Review - THE DROWNED BOY, Karin Fossum
The 11th Inspector Sejer novel from Karin Fossum, specialising again in the why of a crime. Why in this instance is a series of very big questions. Why did a young toddler end up dead in a pond near his house? Why did nobody think that secure fencing would be necessary for any child that age so close to water? Why is it particularly noteworthy that Tommy is a healthy boy, who happens to have Down's Syndrome? Why is his mother behaving so weirdly, and more to the point is she a spoilt princess or a bit odd? Why do Sejer and Skarre think there's something odd about this death and what can they do about that suspicion with very little evidence?
Fossum often tackles difficult subjects and this is not the first time she's put characters with Down's Syndrome in the forefront of consideration. Whilst she uses this as a way of exploring reactions and expectations it's not disrespectful, opportunistic or uninformed, but it is pointed and thought-provoking. Even more chillingly in THE DROWNED BOY as the parents of young Tommy, Carmen and Nicolai, are very young. The reader is left wondering if they are too young to be parents at all, let alone to a disabled child, or has age less to do with it than just being dysfunctional people. Certainly Carmen seems way too narcissistic to possibly care for anybody but herself.

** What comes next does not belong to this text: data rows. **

crystal	symmetry	case	theory	surface energy [J/m²]
TiNb$_{2}$N$_{3}$	Cmcm, #63	(010) slab, 7.6 Å thick	r²SCAN	2.22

Calculated properties

r2SCAN+U+rVV10 predicts that BiCoGeO5 [P21/c] has a mean atomic volume of 11.0 Å³ per atom.
r²SCAN gives RuInO3 [R3c, No. 161] a mean atomic volume of 11.6 Å³ per atom.
r²SCAN predicts that Al3YO6 [C2/c, No. 15] has a mean atomic volume of 10.7 Å³ per atom.
r²SCAN predicts that ScTh3P2O3N [P3m1] has a mean atomic volume of 18.0 Å³ per atom.
r²SCAN predicts that AlZnGeN3 [Pna2_1, No. 33] has a mean atomic volume of 11.0 Å³ per atom.
r2SCAN+U gives InMn3F9 [Cm, No. 8] a mean atomic volume of 17.0 Å³ per atom.
r2SCAN+rVV10 gives Sn3TiSb5 [Pma2, No. 28] a mean atomic volume of 26.7 Å³ per atom.
r²SCAN gives Rh3NiY2Ge4 [P-4m2, No. 115] a mean atomic volume of 17.1 Å³ per atom.
r2SCAN+U predicts that CoNiYO4 [P2_1/m, No. 11] has a mean atomic volume of 10.9 Å³ per atom.
r²SCAN predicts that CoSr4N3 [P2/m, No. 10] has a mean atomic volume of 23.3 Å³ per atom.
r2SCAN+U gives Ni2Al2O5 [P-1] a mean atomic volume of 9.4 Å³ per atom.
r²SCAN gives Cu5Co3 [P-3m1, No. 164] a mean atomic volume of 11.2 Å³ per atom.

Nicolai on the other hand seems brittle, young, overwhelmed and despite trying to parent, ineffectual and ephemeral.
In contrast to this young couple, and her rather controlling, domineering father, Sejer is the epitome of calm, kind and thoughtful. Struggling with the need to address a health condition of his own, there's something about the reactions to Tommy's death that worries him from the start. In his normal manner he doesn't take those concerns up front to the possible suspects, instead gently digs away, prodding and searching for an explanation.
Readers who are passionately addicted to investigation and closure in their crime fiction may find Fossum's books tough reading. Because they look deep into the human psyche, they aren't about the how or even necessarily the who, although the truth is eventually revealed, as are some further shocks and sad outcomes. Not that the reveal is necessarily because of just good investigative techniques, but rather the way that people react to pressure and the spotlight.

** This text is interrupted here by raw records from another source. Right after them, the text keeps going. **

* amorphous SrTiO3, Ga on Ti's site, mean over sites, Fermi level at the valence band's top, against α-Ga and ω-Ti: r2SCAN meta-GGA (remark: the same calculation in HSE06 failed its lab check; a learned potential made the glass) defect formation energy (q = 0) 5.96 eV, defect formation energy (q = -1) 6.50 eV, defect formation energy (q = -2) 10.07 eV, defect formation energy (q = -3) 13.88 eV
* amorphous Ga2O3, Au on Ga's site, mean over sites, Fermi level at the valence band's top, against fcc Au and α-Ga: r2SCAN meta-GGA (remark: the same calculation in HSE06 failed its lab check; a learned potential made the glass) defect formation energy (q = +1) 5.33 eV, defect formation energy (q = 0) 5.66 eV, defect formation energy (q = -1) 7.50 eV, defect formation energy (q = -2) 9.39 eV
* a-AlHfO (atomic ratio Al:Hf:O = 25:12.5:62.5), Ca_Al, mean over sites, Fermi level at the valence band's top, against fcc Ca and fcc Al: r2SCAN meta-GGA (remark: the same calculation in HSE06 failed its lab check; a learned potential made the glass) defect formation energy (q = 0) 3.21 eV, defect formation energy (q = -1) 3.58 eV
* a-AlMgO (atomic ratio Al:Mg:O = 28.6:14.3:57.1), Cl_i, mean over sites, Fermi level at the valence band's top, against Cl2 molecules: r2SCAN meta-GGA (remark: the same calculation in HSE06 failed its lab check; a learned potential made the glass) defect formation energy (q = +1) 0.76 eV, defect formation energy (q = 0) 1.24 eV, defect formation energy (q = -1) 1.71 eV
* amorphous SiO2, Rh on Si's site, mean over sites, Fermi level at the valence band's top, against fcc Rh and Si: r2SCAN meta-GGA (remark: the same calculation in HSE06 failed its lab check; a learned potential made the glass) defect formation energy (q = +1) 8.43 eV, defect formation energy (q = 0) 9.32 eV, defect formation energy (q = -1) 12.22 eV, defect formation energy (q = -2) 17.36 eV
* amorphous LaAlO3, interstitial B, mean over sites, Fermi level at the valence band's top, against α-rhombohedral B: r2SCAN meta-GGA (remark: the same calculation in HSE06 failed its lab check; a learned potential made the glass) defect formation energy (q = +3) -7.41 eV, defect formation energy (q = +2) -4.01 eV, defect formation energy (q = +1) -1.28 eV
* a-ScO (atomic ratio Sc:O = 40:60), F_O, mean over sites, Fermi level at the valence band's top, against F2 molecules and O2 molecules: HSE06 hybrid DFT (remark: this method failed its lab check; a learned potential made the glass) defect formation energy (q = +1) -3.73 eV
* a-SiNO (atomic ratio Si:N:O = 36.4:18.2:45.5), H_i, mean over sites, Fermi level at the valence band's top, against H2 molecules: HSE06 hybrid DFT (remark: this method failed its lab check in oxides; a learned potential made the glass; HSE06 spreads holes too much in silica) defect formation energy (q = +1) -2.32 eV, defect formation energy (q = -1) 3.64 eV
* a-SnO (atomic ratio Sn:O = 33.3:66.7), Si_Sn, mean over sites, Fermi level at the valence band's top, against Si and grey Sn: r2SCAN meta-GGA (remark: the same calculation in HSE06 failed its lab check; a learned potential made the glass) defect formation energy (q = +1) -2.58 eV, defect formation energy (q = 0) -2.46 eV
* a-WO (atomic ratio W:O = 25:75), O_i, mean over sites, Fermi level at the valence band's top, against O2 molecules: r2SCAN meta-GGA (remark: the same calculation in HSE06 failed its lab check; a learned potential made the glass) defect formation energy (q = +1) -0.38 eV, defect formation energy (q = 0) 0.89 eV, defect formation energy (q = -1) 2.62 eV, defect formation energy (q = -2) 3.32 eV
* a-SiNO (atomic ratio Si:N:O = 40:40:20), Cl_i, mean over sites, Fermi level at the valence band's top, against Cl2 molecules: HSE06 hybrid DFT (remark: this method failed its lab check in oxides; a learned potential made the glass) defect formation energy (q = +1) 0.84 eV, defect formation energy (q = 0) 2.00 eV, defect formation energy (q = -1) 2.95 eV
* amorphous Ta2O5, Sn on Ta's site, mean over sites, Fermi level at the valence band's top, against grey Sn and bcc Ta: r2SCAN meta-GGA (remark: the same calculation in HSE06 failed its lab check; a learned potential made the glass) defect formation energy (q = 0) 6.82 eV, defect formation energy (q = -1) 7.24 eV, defect formation energy (q = -2) 11.10 eV, defect formation energy (q = -3) 13.55 eV
* a-InO (atomic ratio In:O = 40:60), Ge_In, mean over sites, Fermi level at the valence band's top, against Ge and tetragonal In: r2SCAN meta-GGA (remark: the same calculation in HSE06 failed its lab check; a learned potential made the glass; only 1 of 6 sites gave a value) defect formation energy (q = 0) 1.49 eV, defect formation energy (q = -1) 2.78 eV
* a-AlN (atomic ratio Al:N = 50:50), Fe_Al, mean over sites, Fermi level at the valence band's top, against bcc Fe and fcc Al: r2SCAN meta-GGA (remark: the same calculation in HSE06 failed its lab check in oxides; a learned potential made the glass) defect formation energy (q = +1) 2.89 eV, defect formation energy (q = 0) 3.21 eV, defect formation energy (q = -1) 4.92 eV, defect formation energy (q = -2) 7.80 eV
* a-Si3N4, Br_i, mean over sites, Fermi level at the valence band's top, against solid Br2: r2SCAN meta-GGA (remark: the same calculation in HSE06 failed its lab check in oxides; a learned potential made the glass) defect formation energy (q = +1) 2.31 eV, defect formation energy (q = 0) 2.84 eV, defect formation energy (q = -1) 3.50 eV
* a-ZnSnO (atomic ratio Zn:Sn:O = 20:20:60), B_i, mean over sites, Fermi level at the valence band's top, against α-rhombohedral B: r2SCAN meta-GGA (remark: the same calculation in HSE06 failed its lab check; a learned potential made the glass) defect formation energy (q = +3) -6.71 eV
* amorphous TiO2, N on O's site, mean over sites, Fermi level at the valence band's top, against N2 molecules and O2 molecules: HSE06 hybrid DFT (remark: this method failed its lab check; a learned potential made the glass) defect formation energy (q = +1) 2.27 eV, defect formation energy (q = 0) 5.14 eV, defect formation energy (q = -1) 7.06 eV
* amorphous GeO2, Gd on Ge's site, mean over sites, Fermi level at the valence band's top, against hcp Gd and Ge: r2SCAN meta-GGA (remark: the same calculation in HSE06 failed its lab check; a learned potential made the glass) defect formation energy (q = 0) -2.26 eV, defect formation energy (q = -1) -0.90 eV
* amorphous ZrO2, interstitial Al, mean over sites, Fermi level at the valence band's top, against fcc Al: r2SCAN meta-GGA (remark: the same calculation in HSE06 failed its lab check; a learned potential made the glass) defect formation energy (q = +3) -9.06 eV, defect formation energy (q = +2) -5.59 eV, defect formation energy (q = +1) -2.34 eV
* a-HfSiNO (atomic ratio Hf:Si:N:O = 18.2:18.2:18.2:45.5), F_O, mean over sites, Fermi level at the valence band's top, against F2 molecules and O2 molecules: HSE06 hybrid DFT (remark: this method failed its lab check in oxides; a learned potential made the glass; the carrier often lies away from the defect) defect formation energy (q = 0) 1.51 eV
* amorphous Al2O3, interstitial Ca, mean over sites, Fermi level at the valence band's top, against fcc Ca: r2SCAN meta-GGA (remark: the same calculation in HSE06 failed its lab check; a learned potential made the glass) defect formation energy (q = +2) -6.47 eV, defect formation energy (q = +1) -2.58 eV, defect formation energy (q = 0) 1.11 eV
* a-InGaZnO (atomic ratio In:Ga:Zn:O = 14.3:14.3:14.3:57.1), Si_O, mean over sites, Fermi level at the valence band's top, against Si and O2 molecules: r2SCAN meta-GGA (remark: the same calculation in HSE06 failed its lab check; a learned potential made the glass; only 1 of 6 sites gave a value) defect formation energy (q = -2) 9.90 eV
* a-LaO (atomic ratio La:O = 40:60), C_i, mean over sites, Fermi level at the valence band's top, against graphite: r2SCAN meta-GGA (remark: the same calculation in HSE06 failed its lab check; a learned potential made the glass) defect formation energy (q = +4) -6.28 eV, defect formation energy (q = +3) -3.40 eV, defect formation energy (q = +2) -1.97 eV, defect formation energy (q = +1) 0.93 eV, defect formation energy (q = 0) 3.65 eV, defect formation energy (q = -1) 6.18 eV
* amorphous Y2O3, interstitial C, mean over sites, Fermi level at the valence band's top, against graphite: r2SCAN meta-GGA (remark: the same calculation in HSE06 failed its lab check; a learned potential made the glass) defect formation energy (q = -2) 9.57 eV, defect formation energy (q = -3) 12.90 eV, defect formation energy (q = -4) 16.03 eV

Why would a young Down's Syndrome boy drown, naked in a pond near his home on a hot summer's day and how will his short life and that death affect those around him? There's no question that anybody is going to get away with anything in THE DROWNED BOY, but the why remains the focus, and all the more heart-rendering as a result.

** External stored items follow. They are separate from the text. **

| Crystal | Space group | Case | Method | Remark | Δγ per 1% of sites (dilute random solution estimate) [mJ/m²] |
|---|---|---|---|---|---|
| Cu | Fm-3m | La on Cu's site at the intrinsic stacking fault on (111) | r2SCAN | this method missed its lab check | -9.7 |
| cubic Ru | Fm-3m | Te on Ru's site at the intrinsic stacking fault on (111) | r²SCAN (VASP) | this method missed its lab check; the reference site may not be converged | 45.5 |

DFT results

aqueous cleavage of the Si-H bond of Si(NH2)3-H (a cluster model of hydrogen-rich nitride or polysilazane) by OH⁻, associative attack at 1 molar etchant, with 3 more water molecules included explicitly by DLPNO-CCSD(T)/CBS//B3LYP-D4 plus ωB97M-V/SMD solvation (remark: this method missed its lab check; the change with temperature is unreliable) → lg(k/s⁻¹) per bond from Eyring theory at 80 °C and c(etchant) = 1 mol/L 1.1
oxidation of the Ge–Ge bond in the Ge model cluster Ge(GeH3)F2-GeH3 by aqueous H2O2, 3 more waters included explicitly, 1 mol dm⁻³ etchant, oxidation proceeds stepwise by LC-ωPBE-D3(BJ)/SMD//B3LYP-D4 (remark: this method missed its lab check; the change with temperature is unreliable; ωB97M-V's barriers for Ge and SiGe are far above those from measured etch rates) → lg(k/s⁻¹) per bond from Eyring theory at 80 °C and c(etchant) = 1 mol/L -9.5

Carmen and Nicolai failed to resuscitate their son, Tommy, after finding him floating in their backyard pond. When Inspector Skarre arrives on the scene, Carmen reports that Tommy, a healthy toddler with Down syndrome, wandered into the garden while Nicolai was working in the basement and she was cleaning the house. Skarre senses something is off with Carmen’s story and consults his trusted colleague, the famed Inspector Sejer. An autopsy reveals Tommy’s lungs to be full of soap.
When Sejer and Skarre revisit the couple, Carmen, an epileptic, changes her story, confessing that she’d been knocked unconscious by a seizure while bathing Tommy. When she came to, she found him drowned in the tub and, horrified and frightened, threw him into the pond.
But Skarre and Sejer’s doubt is not appeased and the case is reopened. What more could Carmen be hiding? And what lengths will she take to cover her guilt? As Carmen’s own family starts to doubt her, Skarre and Sejer work to find the truth.